A Review of the 1983 Season


One of the worst Springs in memory saw no cricket played at Forest Side until the 29th of May, and then only due to a bring your own lawn mower morning organised by …Jeff Runciman !

A League season which commenced with a guest appearance by John “Houdini” Woodland at Wanstead (he hit a six to win it off the penultimate ball) produced a series of exciting games, most of which were decided in the last few overs and in several cases by the last few balls. After six games we had won three and with more luck could have won six- after ten we had won three and with some assistance from the Gods we might have won ten. Yet after nineteen we had won only four and thus rocketed from eleventh position in 1982 to eleventh position in 1983. In fairness to the bowlers who battled all season it must be said that “only twenty runs more” should be engraved on all our bats as it was batting performances which tipped the balance against winning in the majority of the close games.
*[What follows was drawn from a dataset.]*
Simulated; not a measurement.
{"formula": "HfP2S6", "space_group": "Fdd2", "property": "self-trapping of a carrier as a small polaron", "of": {"carrier": "hole"}, "method": {"name": "r²SCAN+rVV10 supercell at one k-point, searched from several distortions in PBEsol, with the carrier's self-interaction avoided by taking its energy from an orbital of the distorted, neutral cell and its forces from a run with a twentieth of it, and corrected for the cell's size", "program": "VASP 6.6.1, with our DFT code for the permittivities, and pydefect 0.10.1 for the correction", "known_error": "In 34 cases in oxides and halides, of which only three were free holes, it agreed with measurement on whether a carrier traps itself."}, "notes": ["The values leave out spin–orbit coupling.", "The remaining notes are on the crystal's structure and ground state.", "The gap in r²SCAN+rVV10 is typically 20 to 30% too narrow, by our tests."], "caution": "Some of these results are doubtful; see the notes after them.", "structure": {"cell": {"a": 7.678, "b": 11.352, "c": 21.563}, "sites": [["Hf", "8a", 0, 0, 0], ["P", "16b", 0.1121, 0.0615, 0.1615], ["S", "16b", 0.0137, 0.2226, 0.9858], ["S", "16b", 0.0091, 0.2254, 0.1694], ["S", "16b", 0.012, 0.2726, 0.331]], "relaxed_in": "r²SCAN+rVV10", "starting_structure": "a calculated one from the Materials Project"}, "values": {"trapping_energy_eV": null}, "ground_state": {"method": "r²SCAN+rVV10", "program": "our DFT code", "energy_above_hull_meV_per_atom": 0, "magnetic_order": "none"}, "notes_on_the_results": {"notes": ["The supercell has 54 atoms, and its images lie 11.4 Å apart. In that cell, at one mean-value k-point, away from Γ, VASP relaxed six starting distortions with PBEsol, and then with r²SCAN+rVV10 the three lowest that stayed localised and the likeliest that didn't. In r²SCAN+rVV10, at that k-point, the undistorted cell's highest filled orbital is 91% on S and 6% on P, counting only what lies within spheres about the atoms. The hole's level is the energy of the highest filled orbital of the distorted, neutral cell.", "The numbers below aren't settled, and the hole may not be trapped at all, since it is spread over many atoms, and bound only by the correction for the cell's size.", "The hole may trap itself, but gains only 0.05 eV over a free one at the valence-band top, which is within this method's error. Its level lies 0.43 eV above that edge, and the distortion costs 0.38 eV of that. In this small cell the hole is on the verge of spreading out, so these numbers are for the lowest-energy structure in which it stayed localised. The true polaron may be a little wider, with a slightly different energy, and its level's depth is less certain than usual.", "16% of its orbital is on one S, with 21% in all on two more S, up to 5.0 Å away. The first S's bond to P, of 2.01 Å, hardly changes, and its bond to Hf, of 2.55 Å, lengthens by 0.07 Å.", "These energies already include pydefect's correction for the cell's small size, mostly for the ions' polarisation beyond it. It lowers the hole's energy by 0.15 eV and deepens its level by 0.27 eV, but those parts depend on the supercell, and only the totals belong to the crystal. The correction uses a high-frequency permittivity of 4.0 to 5.7 by axis, and a static permittivity of 5.4 to 10.0 by axis.", "Other starting structures left the hole on and around one S (one with 1 Hf and 1 P neighbours) but with another distortion, 0.01 eV higher (too little to tell which is truly lower), or on and around one S (one with 1 Hf and 1 P neighbours) but with yet another distortion, 0.03 eV higher (too little to tell which is truly lower).", "Hopping barrier: not settled, since hops are searched for in PBEsol, which doesn't hold the hole in this state.", "Another form of this crystal is 4 meV per atom lower, so this one may be unstable to a distortion that this supercell can't hold."]}, "run_times": {"this_property": ["Our DFT code, r²SCAN single point, 2 runs (18 atoms): 12 s (24 k-points) and 31 s (96 k-points) on 4 vCPUs (AMD EPYC).", "Our DFT code, r²SCAN single point with band energies, 2 runs (18 atoms, 24 k-points): 13 s (bands at 31 k-points) and 16 s (bands at 54 k-points) on 16 vCPUs (AMD EPYC).", "Our DFT code, r²SCAN single point with band energies (18 atoms, 24 k-points, bands at 10 k-points): 20 s on 4 vCPUs (AMD EPYC).", "Our DFT code, r²SCAN DFPT Γ-point phonons, permittivity and Born charges with their ground state (18 atoms, 32 k-points, further k-points of its own for the field's response): 75 s on 16 vCPUs (AMD EPYC).", "pydefect, finite-size charge corrections, 9 runs: 3 to 6 s each on 4 vCPUs (AMD EPYC), summing to 37 s."]}}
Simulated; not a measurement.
{"formula": "Ba3WO6", "space_group": "C2/m", "property": "Seebeck coefficient against doping and temperature", "of": {"carriers": "holes"}, "method": {"name": "Boltzmann equation at a constant relaxation time, on r²SCAN's bands with spin–orbit coupling", "program": "The DFT code and BoltzTraP2 26.3.1", "known_error": "In our only tests with gaps over 1 eV in r²SCAN, on three oxides and TiCoSb, whose gaps reach 2.2 eV, it fell short of all 14 measured coefficients, typically by a third."}, "notes": ["BoltzTraP2 interpolated the bands from 190 k-points that symmetry leaves distinct, and misses further points near the edges by about 1 meV.", "Each mass is that of one parabolic band with as many holes and the same conductivity or Seebeck coefficient.", "The values without an axis are for grains of all orientations side by side. In so low a symmetry the axes are the conductivity's principal ones, which are found anew at each doping and temperature.", "While one sign of carrier conducts, the coefficient depends on how the relaxation time changes with energy, and not on its length. The second set of values has scattering in proportion to the density of states, which in doped crystals missed measurements by more, nearly always falling short, and sometimes had the wrong sign.", "Doping only moves the Fermi level in the static crystal's bands, which is crude at 10²¹ per cm³. Phonon drag and polarons are left out, and whether the crystal can be so doped or so heated isn't calculated.", "The remaining notes are on the crystal's structure and ground state.", "In a wide-gap oxide of Ti, V, Nb, Ta, Mo or W, the gap in r²SCAN is typically 0 to 15% below the measured edge of absorption, by our tests."], "structure": {"cell": {"a": 10.536, "b": 6.11, "c": 6.317, "beta": 123.55}, "sites": [["Ba", "2a", 0, 0, 0], ["Ba", "4i", 0.2435, 0, 0.7283], ["W", "2d", 0, 0.5, 0.5], ["O", "4i", 0.2951, 0, 0.1988], ["O", "8j", 0.0583, 0.2774, 0.3519]], "relaxed_in": "r²SCAN", "starting_structure": "a calculated one from the Alexandria database"}, "values": {"net_doping_per_cm3": [1e+18, 1e+19, 1e+20, 1e+21], "seebeck_coefficient_microvolt_per_K": {"300 K": [584, 387, 199, 78], "600 K": [700, 503, 309, 149], "900 K": [777, 579, 383, 202]}, "seebeck_coefficient_with_scattering_by_density_of_states_microvolt_per_K": {"300 K": [526, 330, 145, -3], "600 K": [618, 420, 225, 49], "900 K": [684, 486, 288, 102]}, "seebeck_coefficient_by_axis_microvolt_per_K": {"best conducting": {"300 K": [582, 385, 197, 91], "600 K": [712, 514, 321, 161], "900 K": [785, 587, 390, 206]}, "second": {"300 K": [586, 389, 201, 56], "600 K": [684, 486, 291, 125], "900 K": [758, 560, 364, 186]}, "third": {"300 K": [584, 386, 198, 84], "600 K": [707, 509, 316, 159], "900 K": [789, 591, 395, 216]}}, "conductivity_over_relaxation_time_1e18_per_ohm_m_s": {"300 K": [0.014, 0.14, 1.3, 10], "600 K": [0.01, 0.1, 0.99, 7.8], "900 K": [0.007, 0.07, 0.69, 5.9]}, "conductivity_over_relaxation_time_by_axis_1e18_per_ohm_m_s": {"best conducting": {"300 K": [0.017, 0.17, 1.7, 13], "600 K": [0.013, 0.13, 1.3, 11], "900 K": [0.0093, 0.093, 0.92, 8.1]}, "second": {"300 K": [0.015, 0.15, 1.5, 10], "600 K": [0.011, 0.11, 1.0, 7.4], "900 K": [0.0068, 0.068, 0.66, 5.4]}, "third": {"300 K": [0.0089, 0.088, 0.86, 6.6], "600 K": [0.0067, 0.067, 0.65, 5.3], "900 K": [0.0048, 0.048, 0.48, 4.2]}}, "fermi_level_below_the_valence_band_top_eV": {"300 K": [-0.11, -0.05, 0.02, 0.14], "600 K": [-0.29, -0.17, -0.05, 0.1], "900 K": [-0.51, -0.33, -0.15, 0.04]}, "conductivity_mass_in_electron_masses": {"300 K": [2.1, 2.1, 2.1, 2.8], "600 K": [2.8, 2.8, 2.9, 3.6], "900 K": [4.0, 4.0, 4.1, 4.8]}, "seebeck_mass_in_electron_masses": {"300 K": [2.0, 2.0, 2.0, 2.7], "600 K": [2.5, 2.5, 2.5, 3.0], "900 K": [3.0, 3.0, 3.0, 3.3]}, "highest_power_factor_over_relaxation_time_1e10_W_per_m_K2_s": {"300 K": 6.1, "600 K": 17, "900 K": 24}, "doping_at_that_power_factor_per_cm3": {"300 K": 1e+21, "600 K": 1e+21, "900 K": 1e+21}, "seebeck_coefficient_at_that_power_factor_microvolt_per_K": {"300 K": 78, "600 K": 149, "900 K": 202}, "with_a_coefficient_of_at_least_100_microvolt_per_K": {"highest_power_factor_over_relaxation_time_1e10_W_per_m_K2_s": {"300 K": 5.8}, "doping_at_that_power_factor_per_cm3": {"300 K": 3e+20}, "seebeck_coefficient_at_that_power_factor_microvolt_per_K": {"300 K": 128}}, "gap_of_these_bands_eV": 3.03}, "ground_state": {"method": "r²SCAN", "program": "dft", "energy_above_hull_meV_per_atom": 30, "magnetic_order": "none"}, "notes_on_the_results": {"notes": ["The bands have a gap of 3.03 eV, against a gap of 3.05 eV without spin–orbit coupling.", "Within 0.3 eV of their top, the valence bands have maxima at the zone-boundary point k = (0, 0, 0.5) (one valley) and at a point near k = (0, 0.31, 0.5) (2 valleys, 0.27 eV lower). Here k is in the reciprocal axes of the conventional cell. Valleys with a barrier of under 15 meV between them count as one.", "The highest power factor is sought among the dopings of 10¹⁷ to 10²¹ per cm³ that give the coefficient the carriers' own sign, and leave the Fermi level within 0.5 eV of the gap. At 300, 600 and 900 K it is still rising at one of those limits. At 300 K its coefficient is under 100 μV/K in size, so the carriers' own conduction of heat would leave a poor thermoelectric.", "The remaining notes are on the crystal's structure and ground state.", "The crystal lies 30 meV per atom above another structure of this formula, one built by analogy with a form of Sr₃WO₆, in space group P1."]}, "run_times": {"this_property": ["r²SCAN+SOC single point with band energies, 3 runs (10 atoms, 48 k-points): from 7 s (bands at 22 k-points) to 19 s (bands at 140 k-points) on 16 vCPUs (AMD EPYC), summing to 37 s.", "BoltzTraP2, band interpolation and Boltzmann transport (10 atoms, 12 bands, 190 irreducible k-points): 7 s on 4 vCPUs (Intel Xeon).", "BoltzTraP2, band interpolation and search for valleys (10 atoms, 12 bands, 190 irreducible k-points): 3 s on 4 vCPUs (Intel Xeon).", "Together these used 11 vCPU-minutes."]}}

Perhaps the best overall performance was against the eventual Champions Gidea Park and Romford; both sides might have won a game in which over 400 runs were scored on a difficult wicket and only Andy Jenner’s forward defensive robbed us of victory.

Over the season the bowling was held together by Steve “Marathon” Miell, Peter Joslin, David Wilson and Paul Cross. The batting was more loosely held together by Graham Hainsby and Peter Joslin. Individually Richard Alston’s 95 (v Gidea Park), Graham Hainsby’s 88 (v Southend) and 81 (v Loughton), Paul Cross’ 6-29 (v Wanstead) and 7-51 (v Brentwood) and 6-55 (v Gidea Park) and Peter Joslin’s 6-8 (v Hadleigh) were outstanding performances and Graeme Stockton turned in an impressive performance in his first season as wicketkeeper.
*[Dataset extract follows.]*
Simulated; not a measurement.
{"formula": "BaMgMnS3", "space_group": "Cmcm", "property": "refractive index and optical absorption", "method": {"name": "r²SCAN by independent particles, moved to HSE06's gap, without excitons, local fields, phonons or spin–orbit coupling", "program": "dft", "known_error": "We have no test on magnets, and in our tests on 54 other crystals with direct gaps over 1.2 eV, it missed the refractive index measured below the gap by 3% on average."}, "notes": ["In a magnet one shift for all transitions is crude, and those within an ion's own shell, which colour many such crystals, are missing.", "The onsets share the error of HSE06's gap. In our tests on eight chalcogenides of divalent manganese, HSE06 missed the measured gap by 0.3 eV on average, and was about 1 eV too narrow in the one oxide.", "The remaining notes are on the crystal's structure and ground state.", "r²SCAN can choose the wrong magnetic order, or give one to a crystal that really has none."], "caution": "Some of these results are doubtful; see the notes after them.", "values": {"refractive_index_at_long_wavelengths": 2.25, "electronic_permittivity": 5.07, "refractive_index_at_589_nm": 2.35, "refractive_index_at_589_nm_by_polarisation": {"along a": 2.38, "along b": 2.32, "along c": 2.36}, "birefringence_at_long_wavelengths": 0.041, "birefringence_at_589_nm": 0.055, "abbe_number": 16, "onset_of_direct_absorption_at_1_per_μm_eV": 3.44, "onset_above_band_gap_eV": 0.57, "onset_of_direct_absorption_at_10_per_μm_eV": 3.83, "direct_absorption_at_589_nm_per_μm": 0, "efficiency_of_an_ideal_solar_cell_0.5_μm_thick_by_direct_absorption_percent": 1.5}, "structure": {"cell": {"a": 4.037, "b": 13.673, "c": 9.859}, "sites": [["Ba", "4c", 0, 0.2517, 0.25], ["Mg", "4a", 0, 0, 0], ["Mn", "4c", 0, 0.5276, 0.25], ["S", "4c", 0, 0.9345, 0.25], ["S", "8f", 0, 0.3733, 0.5555]], "relaxed_in": "r²SCAN", "starting_structure": "a calculated one from the Open Quantum Materials Database"}, "ground_state": {"method": "r²SCAN", "program": "dft", "energy_above_hull_meV_per_atom": 51, "magnetic_order": "antiferromagnetic"}, "notes_on_the_results": {"notes": ["Every transition is moved up by 0.99 eV, which makes the least direct gap 2.92 eV, as in HSE06. The band gap in HSE06 is 2.88 eV, and without phonons nothing is absorbed between the two.", "The transition across r²SCAN's least direct gap is forbidden or nearly so: its Kane energy 2|p|²/m is under 0.01 eV. The first transition at that point whose mean Kane energy is 1 eV or more lies 1.87 eV higher.", "Direct absorption that is under 1 per μm, but can still matter in a thick piece, begins at the least direct gap of 2.92 eV.", "Some polarisation reaches 1 per μm at 3.36 eV, and at 3.49 eV all of them do, a spread of 0.13 eV. By axis, it is first reached at 3.46 eV along a, 3.46 eV along b and 3.36 eV along c.", "Up to 10 eV, the mean ε₂, smoothed by 0.1 eV, has a peak of 7.2 at 8.1 eV.", "Sunlight (AM1.5G) offers 2.6 mA/cm² above the band gap of 2.88 eV, of which a film 500 nm thick on a mirror, with no reflection at its front, absorbs 0.6. With only the radiative loss of a perfect absorber with that gap, a film's efficiency would be 1.5%.", "The order of its spins splits polarisations that the given structure makes alike, so the spread of the onsets is unsure, and the birefringence may owe something to that order.", "The remaining notes are on the crystal's structure and ground state.", "Without a U, the gap in r²SCAN of a compound with moments on an open d shell can be several times too narrow."]}, "run_times": {"this_property": ["HSE06 single point with band energies (24 atoms, 20 k-points, bands at 8 k-points, spin-polarised): 72 s on 32 vCPUs (AMD EPYC).", "r²SCAN single point with independent-particle optics (24 atoms, 72 k-points, 36-point k-mesh for the optics, 247 bands, k·p interpolation between the k-points, spin-polarised): 1.8 min on 16 vCPUs (AMD EPYC).", "r²SCAN single point with independent-particle optics (24 atoms, 72 k-points, 1 k-point for the optics, 80 empty bands, spin-polarised): 36 s on 16 vCPUs (AMD EPYC).", "Together these used 77 vCPU-minutes."]}}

As for the other elevens, with the loss of several players from the previous year and further players to the 1st XI due to injuries, the 2nd XI were always unlikely to repeat the challenge of 1982, and finished ninth. Outstanding performances here include Phil Joslin’s hundred at Colchester and John Woodland’s hundred at Fives.

The 3rd XI in dual harness under Peter Norgate and Ian Meston performed with customary solidarity. Here the performances of some of the colts were encouraging for the future.

Chingford were runners-up in the Waltham Forest Knockout Cup but lost to Leyton Falcons in the Final, played at Forest Side.

We toured the Wirrall with good quality games played at Neston, Oxton, Chalmondeley, Boughton Hall and Southill Park.

Finally 1983 was very much the end of an era - firstly of Buddy Jessop’s illustrious career at the Club and fittingly his final game for Chingford was a 1st eleven match. Secondly 1983 saw Ted Sandrock stepping down from Committee after some 36 years of exemplary service.